During most of John’s reign, Marshall was occupied with his estates in Ireland. He sheltered there William de Braise who fled from Wales — a matter which brought John to Ireland. Here, William’s firmness and reasonableness, combined with his reputation for loyalty to the crown, saved him from John’s revenge. He always used his influence on the side of justice and moderation; John continued to employ him as mediator between himself and his barons. As we know already, he was at King John’s side at Runnemeade, although in sympathy with the baron’s cause. What part he played in the framing of Magna Charta is a matter of conjecture, but it is difficult to believe that Stephen Langton was alone responsible, or that the justiciars, or William Hardell had the foresight and sagacity to word many of the clauses that made the Charta immortal. William Marshall had those qualities, besides that serenity of mind that comes from age and experience. His biographers, while unstinting in their admiration, point out he belonged to the age of feudalism, his own age, when loyalty to one’s overlord was the supreme virtue; he was no prophet of a new order. On the other hand, Magna Charta was not a revolutionary document; it was eminently a practical body of laws and judgements based largely on previous and existing laws and customs.
William Marshall was the supreme man for the hour when John died, leaving as his heir a boy of nine. One half of the kingdom was in the hands of the French King; there was civil war. To William Marshall was entrusted the task of guarding the safety of the young king, whom he personally knighted; he was appointed “Guardian of the King and of the Realm.”
His direction of the battle of Lincoln was a masterpiece of strategy. It is worth noting that Saher de Quincy was taken prisoner by him in this campaign.
It was during the three years of disorder after the death of John that William Marshall’s greatest and special work was done accomplishing the pacification of the country. Only his wisdom and courage preserved England from becoming a tributary province of France; it was he in truth who made possible the realization of Magna Charta. As death approached, he retired to his manor of Cavershamin Berkshire, which was his patrimony. He had castles in Ireland and Wales where he could have died surrounded by pomp, but he preferred the place of his birth.
He died May 14, 1219. As he had been in the Holy Land, he was buried in the Knight’s Templer’s Church in London, where his tomb still exists.
At his deathbed, Pandulph, the Papal legate, claimed the guardianship of the boy King. William Marshall was wise enough to reply “Not so, you are to be only joint guardian with Hubert de Burgh.”
By his wife, Eva (Isabel ?)(sometimes called Isabel – Eva ?) De Clare he had five sons and five daughters. Following a curse made by a priest who claimed to have been deprived of some land, and unfortunately believed by his wife, all his sons died childless, but the daughters had descendants.
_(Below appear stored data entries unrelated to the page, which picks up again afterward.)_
Within r2SCAN+rVV10, initially clean InP(110) with 2.0 adsorbed HF molecules per nm² (1.47 nm² slab cell) (remark: a rebuilt layer, which a real surface needn't reach) is found to have a mean atoms-in-molecules (AIM) charge on added F attached to 2 In and sitting more than 0.6 Å below the highest of them of -0.80 e and an average F-In bond length for added F bonded to 2 In (at least one of them more than 0.6 Å above the F) of 2.162 Å.
Within rev-vdW-DF2, the SiHCl3/TiSi2(021) adsorption system (C49 phase, Si outermost layer, axes ordered a < c < b) is found to have a change in zero-point energy upon adsorption of 0.02 eV, a net Bader charge of the adsorbate of -0.05 e, a work function shift on adsorption at 1 adsorbate per 1.36 nm² of -0.25 eV and a highest harmonic vibrational frequency of the adsorbate of 2235 cm-1.
Within r2SCAN+rVV10, trifluoroacetylacetone (enol) adsorbed on hydroxylated monoclinic ZrO2(-111), with 4.5 bridging OH per nm² (intact molecule, surface coverage 0.75 nm^-2) (remark: at best metastable, as a reacted form is lower in r2SCAN+rVV10; a bond of the surface opens) is found to have an E_def,surf of 2.91 eV, an adsorbate preparation energy of 2.41 eV, an interaction energy of adsorbate and substrate frozen in their adsorbed geometries of -7.02 eV and a dispersion component of the adsorption energy from the nonlocal correlation functional of -0.56 eV.
cyclo[C(C(CH)(CH2))CH(O)CHC(C)CHCH]* + O* → cyclo[C(C(C)(CH2))CH(O)CHC(C)CHCH]* + OH* on Ru(0001) was studied in harmonic transition-state theory on r2SCAN+rVV10//rev-vdW-DF2 (remark: the same calculation in rev-vdW-DF2 missed its lab check on barriers), where its log₁₀(k1/s⁻¹), forward step, per site with θ = 1 for each adsorbed reactant, T = 200 °C equals -3.0, its log₁₀(k1/s⁻¹), forward step, per site with θ = 1 for each adsorbed reactant, T = 300 °C equals -0.2, its log₁₀(k1/s⁻¹), forward step, per site with θ = 1 for each adsorbed reactant, T = 400 °C equals 1.8 and its log₁₀(k_−1/s⁻¹), reverse step, per site with θ = 1 for each reacting adsorbate, T = 300 °C equals 3.7.
An In atom (bonded to 5 O at 2.05 to 2.42 Å) in low-density a-InGaZnO4 (ρ = 4.75 g/cm³) (quenched sample no. 7, free of defects) was studied in DFT (r2SCAN) (remark: such values missed their lab check, which had only other elements; a learned potential made the glass), where its ¹¹⁵In quadrupolar coupling constant C_Q equals 427 MHz and its η (EFG) equals 0.39.
Within DFT-PBEsol, GaN, layered hexagonal, buckling suppressed by constraint, Y dopant on 33.3% of cation sites (+3% biaxial strain relative to the wurtzite phase's (0001) plane, one Ga32Y16N48 SQS cell) (remark: not checked against measurements) is found to have an energy difference from the wurtzite film, E − E_film(wurtzite) of 199.8 meV per formula unit.
Within rev-vdW-DF2, an ordered monolayer of the phosphonic acid C6H7O3P (R-PO(OH)2 → RPO3H* + H*, R = phenyl, H* on a surface anion) on adsorbate-free monoclinic HfO2(001) surface (2.53 molecules per square nanometre, with 2 in the computational cell) (remark: not checked against measurements; protons moved, so the layer isn't quite the equation's product; includes a rearrangement of the surface) is found to have an energy change per molecule on reaction of the gas with the uncoated surface (negative if energy is released) of -4.04 eV and an areal reaction energy ΔE/A (uncoated surface and gas as reference, ΔE < 0 favorable) of -10.2 eV/nm².
orthorhombic ScRuSi ((011)-oriented single crystal, current in the (011) plane at 90° to [100], completely diffuse boundary scattering at the surfaces) was studied in r2SCAN + a Boltzmann size-effect model (remark: not checked against measurements; its bulk resistivity comes from a calculation that missed its lab check), where its resistivity of a 5 nm wide square wire at 295 K equals 83.8 μΩ-cm, its resistivity of a 10 nm wide square wire at 295 K equals 72.6 μΩ-cm and its resistivity of a 20 nm wide square wire at 295 K equals 67.3 μΩ-cm.
F on O's site in amorphous In-Ga-Zn oxide (In:Ga:Zn = 10:1:1) (mean over sites) was studied in DFT (r2SCAN) (remark: a learned potential made the glass; not checked against measurements), where its V_O filling energy per ½F2 (charge +2 vacant, +1 occupied, εF at the CBM, negative if energy is released) equals -4.25 eV.
L21 Cu2ZrAl (at the r2SCAN equilibrium geometry) was studied in HSE06 + Boltzmann transport with a constant relaxation time (remark: the same calculation in r2SCAN missed its lab check on Hall coefficients for a constant mean free path), where its ordinary low-field Hall coefficient RH at 295 K (negative for electrons) equals -2.05 ×10⁻¹⁰ m³/C.
the gas-phase dissociative electron attachment e⁻ + pyrrole → C4H4N⁻ (SMILES C1=C[N]C=C1) + H was studied in r2SCAN-D4//ωB97X-D3(BJ) (remark: not checked against measurements), where its thermodynamic threshold energy at 0 K equals 1.91 eV.
the gas-phase reaction WH6 + NH3 → WH5(NH2) + H2 was studied in PBE0-D3(BJ), where its size of the imaginary frequency along the reaction coordinate at the transition state equals 1395 cm-1, its r‡(N···H), breaking equals 1.276 Å, its r‡(W···H), breaking equals 1.869 Å, its d‡(H···H), forming bond equals 1.081 Å and its internuclear distance of the partially formed W-N bond in the activated complex equals 2.086 Å.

These children were:
- William, the second Earl, Magna Charta Surety, who died in 1231
- Richard, who died 1234
- Gilbert, who died 1241
- Walter, who died 1245, and
- Anselm, who died 1246
- Maud, who in 1206 married 1st Hugh Bigod the Surety, and second William Earl Warenne. Maud’s son Roger Bigod , was after the deaths of all his uncles, Earl Marshal of England.
- Isabella, married 1st to Gilbert de Clare, 7th Earl of Clare, and Magna Charta Surety, and had Richard, 8th Earl, and second to Richard, Earl of Cornwall.
- Sybil, married to William Ferrers, Earl of Derby, and had seven daughters.
- Eva, married to Reginald de Braose of Breakneck, and had a daughter Maud, married to Roger Mortimer.
- Joan, married St. to Warin de Munchesni by whom she had John and Joan, and 2nd William de Valence who was created Earl Pembroke, 1264, who had no issue.
The office of Marshall passed to the Bogods and through them to the Mowbrays and eventually to the Howards.